Fund Credit Quality Rating (FCQR) is aimed at enhancing its understanding for investors. The FCQR captures the Fund’s overall exposure to the default risk, based on the credit quality of individual securities in the portfolio. The objective is also to provide an independent opinion on its credit quality and act as a tool for the investors to evaluate the credit risk of such fund schemes.

The FCQR index should never be seen as a recommendation to purchase, sell, or hold a security/fund. It does not address or comment on the current market price, suitability for a particular investor or the prospective performance of the fund concerning appreciation, volatility of Net Asset Value (NAV), or yield of the fund.

In rating a Fund’s credit quality, it is important to evaluate the Fund’s investment strategy and portfolio credit risk. Also, it involves the evaluation of the credit quality of individual securities as well as the diversification of portfolios.

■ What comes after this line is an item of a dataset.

{"method": "r²SCAN+rVV10", "program": "our DFT code", "values": {"volume": 11.14, "a": 6.797, "b": 7.152, "c": 7.411, "α": 115.71, "β": 100.58, "γ": 106.96}, "minus_measured": {"volume": -0.19, "a": -0.011, "b": -0.054, "c": -0.028, "α": 0.41, "β": -0.13, "γ": 0.02}, "volume_above_measured_percent": -1.7, "vCPU_hours": 0.33, "longest_run": "Our DFT code, r²SCAN+rVV10 single point (26 atoms, 150 k-points): 28 s on 16 vCPUs (Intel Xeon)"}, {"method": "SCAN", "program": "VASP 6.6.1", "values": {"volume": 11.21, "a": 6.805, "b": 7.168, "c": 7.418, "α": 115.46, "β": 100.65, "γ": 107.05}, "minus_measured": {"volume": -0.12, "a": -0.003, "b": -0.038, "c": -0.021, "α": 0.16, "β": -0.06, "γ": 0.11}, "volume_above_measured_percent": -1.1}, {"method": "r²SCAN, at 300 K with vibrations", "program": "Our DFT code; the learned potential PET-OMAD; the learned potential PET-MAD; the learned potential PET-OMat", "structure_from": "r²SCAN", "calculation": "quasi-harmonic phonons", "notes": ["Learned potentials only chose its wavevectors and screened its stability."], "values": {"volume": 11.47}, "details": {"volume": "and 11.31 without them"}, "minus_measured": {"volume": 0.14}, "vCPU_hours": 11, "longest_run": "Our DFT code, r²SCAN single point (52 atoms, 18 k-points): 69 s on 16 vCPUs (Intel Xeon)"}], "hybrid functionals": [{"method": "B3LYP", "program": "our DFT code", "values": {"volume": 11.65, "a": 6.858, "b": 7.277, "c": 7.502, "α": 115.01, "β": 100.82, "γ": 106.95}, "minus_measured": {"volume": 0.32, "a": 0.05, "b": 0.071, "c": 0.063, "α": -0.29, "β": 0.11, "γ": 0.01}, "volume_above_measured_percent": 2.8, "vCPU_hours": 0.76, "longest_run": "Our DFT code, B3LYP relaxation (26 atoms, 18 k-points, 6 steps): 55 s on 16 vCPUs (Intel Xeon)"}, {"method": "HSE06", "program": "our DFT code", "values": {"volume": 11.47, "a": 6.828, "b": 7.231, "c": 7.465, "α": 115.01, "β": 100.8, "γ": 106.96}, "minus_measured": {"volume": 0.14, "a": 0.02, "b": 0.025, "c": 0.026, "α": -0.29, "β": 0.09, "γ": 0.02}, "volume_above_measured_percent": 1.2, "vCPU_hours": 0.57, "longest_run": "Our DFT code, HSE06 relaxation (26 atoms, 18 k-points, 5 steps): 30 s on 16 vCPUs (Intel Xeon)"}, {"method": "HSE06+D3", "program": "our DFT code", "values": {"volume": 11.08, "a": 6.782, "b": 7.144, "c": 7.391, "α": 115.73, "β": 100.56, "γ": 106.89}, "minus_measured": {"volume": -0.25, "a": -0.026, "b": -0.062, "c": -0.048, "α": 0.43, "β": -0.15, "γ": -0.05}, "volume_above_measured_percent": -2.2, "vCPU_hours": 0.56, "longest_run": "Our DFT code, HSE06+D3 relaxation (26 atoms, 18 k-points, 5 steps): 30 s on 16 vCPUs (Intel Xeon)"}, {"method": "HSEsol", "program": "our DFT code", "values": {"volume": 11.22, "a": 6.79, "b": 7.174, "c": 7.417, "α": 115.19, "β": 100.7, "γ": 107.11}, "minus_measured": {"volume": -0.11, "a": -0.018, "b": -0.032, "c": -0.022, "α": -0.11, "β": -0.01, "γ": 0.17}, "volume_above_measured_percent": -1.0, "vCPU_hours": 2.2, "longest_run": "Our DFT code, HSEsol relaxation (26 atoms, 18 k-points, 6 steps): 5.8 min on 16 vCPUs (Intel Xeon)"}, {"method": "PBE0", "program": "our DFT code", "values": {"volume": 11.46, "a": 6.826, "b": 7.229, "c": 7.464, "α": 115, "β": 100.8, "γ": 106.98}, "minus_measured": {"volume": 0.13, "a": 0.018, "b": 0.023, "c": 0.025, "α": -0.3, "β": 0.09, "γ": 0.04}, "volume_above_measured_percent": 1.2, "vCPU_hours": 0.82, "longest_run": "Our DFT code, PBE0 single point with band energies (26 atoms, 3×3×3 k-mesh, bands at 1 k-point): 42 s on 16 vCPUs (Intel Xeon)"}, {"method": "r²SCAN0", "program": "our DFT code", "values": {"volume": 11.16, "a": 6.784, "b": 7.165, "c": 7.405, "α": 115.38, "β": 100.62, "γ": 107.09}, "minus_measured": {"volume": -0.17, "a": -0.024, "b": -0.041, "c": -0.034, "α": 0.08, "β": -0.09, "γ": 0.15}, "volume_above_measured_percent": -1.6, "vCPU_hours": 0.8, "longest_run": "Our DFT code, r²SCAN0 relaxation (26 atoms, 18 k-points, 5 steps): 65 s on 16 vCPUs (Intel Xeon)"}, {"method": "r²SCANh", "program": "our DFT code", "values": {"volume": 11.24, "a": 6.803, "b": 7.18, "c": 7.426, "α": 115.38, "β": 100.66, "γ": 107.05}, "minus_measured": {"volume": -0.09, "a": -0.005, "b": -0.026, "c": -0.013, "α": 0.08, "β": -0.05, "γ": 0.11}, "volume_above_measured_percent": -0.8, "vCPU_hours": 0.61, "longest_run": "Our DFT code, r²SCANh relaxation (26 atoms, 18 k-points, 5 steps): 45 s on 16 vCPUs (Intel Xeon)"}], "quantum Monte Carlo and coupled clusters": [{"method": "AFQMC", "program": "Our DFT code; VASP 6.6.1", "structure_from": "r²SCAN", "calculation": "AFQMC on the volume", "qualified_as": {"volume": "in a supercell of 26 atoms, carried to the infinite crystal by the RPA"}, "uncertainty_of_the_calculation": {"volume": 0.14}, "notes": ["Our DFT code calculated the energy by auxiliary-field quantum Monte Carlo (AFQMC) at 10.24, 11.31 and 12.50 Å³ per atom, in a supercell of 26 atoms at one k-point, with a basis made from PBEsol's orbitals. VASP carried it to the infinite crystal by the random-phase approximation (RPA) on Hartree–Fock orbitals. The cell's shape changes as it does under a slight pressure in r²SCAN. At each volume, r²SCAN relaxed the atoms."], "values": {"volume": 11.28}, "minus_measured": {"volume": -0.05}}]}, "without_a_value": [{"methods": ["OFR2 in VASP"], "why": "Our set-up doesn't run it."}]}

A quick overview of the mutual funds scheme in Nigeria shows that 48.5% of the listed 134 funds recorded positive growth in January 2022, while 27.6% of the listed funds closed flat and 23.7% of the funds recorded price decrease in the reviewed month. Although, on average, the market recorded a 0.02% negative ROI, the industry net asset value increased from N1.41 trillion recorded as of 31st December 2021 to maintain a balance of N1.42 trillion by the end of January 2022.

Over the years, the hurdles faced by Fund Managers resulted from challenging macroeconomic conditions, political instability, and foreign exchange volatility. However, Private Equity Firms (PEFs) continue to identify ways to transform their portfolio and deliver long-term value, whilst taking advantage of the opportunities presented by a growing consumer market amongst other trends.

In a symposium titled “Capital Market Inclusion as a Vehicle for achieving Economic Growth and Inclusion” held in Abuja on Tuesday, June 21st, 2022, the Director-General of SEC outlined some factors that will drive inclusion in the market. According to him, Availability, Affordability, Accessibility, Awareness and Adequacy of capital market products will drive inclusion in the market across the country.

Considering the trends of Mutual Funds in Nigeria, there is considerable growth potential, and therefore the need for Asset Managers and Regulators to actively support the awareness drive of the benefits and stability that this Asset class brings to the market.